Everything You Ever Needed to Know About the Great Lakes in 14 Paragraphs

Over at the NewYork Review of Books, Howard French captures the history of everything you need to know about contemporary Great Lakes politics  in a review of recent books by heavyweight Central African scholars Gerard Prunier, Rene Lemarchard and Thomas Turner. French’s article, ‘Kagame’s Hidden War in the Congo,’ is, well, not so keen on the current Rwandan regime. Apparently, the scholars concur:

In all three (books), the Kagame regime, and its allies in Central Africa, are portrayed not as heroes but rather as opportunists who use moral arguments to advance economic interests. And their supporters in the United States and Western Europe emerge as alternately complicit, gullible, or simply confused. For their part in bringing intractable conflict to a region that had known very little armed violence for nearly thirty years, all the parties—so these books argue—deserve blame, including the United States.

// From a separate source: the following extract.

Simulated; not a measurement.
{"formula": "KNaCoCl4", "space_group": "P2_1/m", "property": "magnetic ground state among collinear orders", "method": {"name": "r²SCAN+U+rVV10 (U = 2.3 eV on Co)", "program": "dft", "known_error": "On oxides and halides with a U in our tests, it told rightly whether a magnet has a net moment or is an antiferromagnet in 158 of 184, missed measured ordered moments by 0.3 μB on average, and gave an order to 10 of 11 that really have none. Its competing phases and elements may have used any of our builds. Put on one zero, their energies agreed within 0.13 meV per atom in nine of ten, but about one magnetic run in fifty ended in another state."}, "notes": ["The moments are spins alone, and a site's is that within a sphere whose radius is about 0.4 of its atom's shortest bond.", "A label such as Cl1 counts that element's sites, in the structure's order.", "In our tests on five chlorides and bromides, the gap in r²SCAN with a U was up to 1.5 eV too narrow."], "caution": "Some of these results are doubtful; see the notes after them.", "structure": {"cell": {"a": 6.669, "b": 6.83, "c": 8.236, "beta": 107.2}, "sites": [["K", "2e", 0.2544, 0.25, 0.4434], ["Na", "2e", 0.2784, 0.25, 0.9442], ["Co", "2e", 0.7342, 0.25, 0.8233], ["Cl", "2e", 0.9248, 0.25, 0.637], ["Cl", "2e", 0.9525, 0.25, 0.0901], ["Cl", "4f", 0.4992, 0.4978, 0.2273]], "relaxed_in": "r²SCAN+U+rVV10 (U = 2.3 eV on Co)", "starting_structure": "a calculated one from the Alexandria database"}, "values": {"magnetic_order": "antiferromagnetic", "kind_of_order_is_decided_in_this_method": true, "net_moment_μB_per_formula_unit": 0.0, "site_moments_μB": {"Co": [2.57, -2.57], "Cl1": [0.04, -0.04], "Cl2": [0.04, -0.04], "Cl3": [0.05, -0.05]}, "list_of_orders": [{"order": "the ground state's order (spins opposed in half of the Co–Co pairs at 5.16 Å, half at 6.32 Å and all at 6.67 Å)", "energy_meV_per_magnetic_atom": -0.8}, {"order": "spins opposed in half of the Co–Co pairs at 5.16 Å, half at 6.32 Å and none at 6.67 Å", "energy_meV_per_magnetic_atom": -0.8}, {"order": "spins opposed in all of the Co–Co pairs at 5.16 Å, all at 6.32 Å and all at 6.67 Å", "energy_meV_per_magnetic_atom": -0.4}, {"order": "spins opposed in all of the Co–Co pairs at 5.16 Å, none at 6.32 Å and all at 6.67 Å", "energy_meV_per_magnetic_atom": -0.4}, {"order": "parallel spins", "energy_meV_per_magnetic_atom": 0}]}, "ground_state": {"method": "r²SCAN+U+rVV10", "program": "dft", "energy_above_hull_meV_per_atom": 41}, "notes_on_the_results": {"notes": ["By their coarse meshes of k-points, the list's energies can be several meV off.", "The lowest orders that were compared lie within 1 meV per magnetic atom of each other, so in this method the crystal would order only below about 10 K, if at all, unless other pairs of spins couple more strongly.", "Spins are opposed in half of the Co–Co pairs at 5.16 Å and in half at 5.94 Å. The spins form alternating (110) layers, 4.7 Å apart.", "This is the lowest state found from 11 collinear starts. The list's distances and energies, per Co, are from rougher runs with fewer k-points, on the structure relaxed from parallel spins. With the full k-points, and relaxed only where that promised a gain, this state lies 0.8 meV per Co below parallel spins. Relaxing this order promised next to no gain, so its structure is the one to which the parallel start relaxed. The list leaves out further states, from −0.3 up.", "The electrons with a U may settle in several states, and this is the lowest that a search found in this cell."]}}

Wait, wait, wait. What about all of those awesome youtube videos of gacaca courts and starbucks producing coffee bean farms framed byepic African orchestral music in Rwanda? Where is the post-genocidal love?

In a recent interview, Prunier dismissed the recently much-touted reconciliation efforts, calling post-genocide Rwanda “a very well-managed ethnic, social, and economic dictatorship.” True reconciliation, he said, “hinges on cash, social benefits, jobs, property rights, equality in front of the courts, and educational opportunities,” all of which are heavily stacked against the roughly 85 percent of the population that is Hutu, a problem that in Prunier’s view presages more conflict in the future.

Okay, hold on. All of those old genocidaires who live in the DRC and threaten Rwandan stability – don’t they constitute grounds for some robust security policies?

The threat the Hutu group poses to Rwanda’s own security is “vastly exaggerated,” noting that its fighters “are no match” for Rwandan and Rwanda-backed forces amounting to “70,000 men under arms and a sophisticated military arsenal, consisting of armored personnel carriers (APCs), tanks, and helicopters.”

Security spectacle? Ineffective reconciliation? Ethnicized monopolies over resources? More befuddled Americans? Essentially, this excellent article is exciting reading over a cup of Rwandan starbucks coffee.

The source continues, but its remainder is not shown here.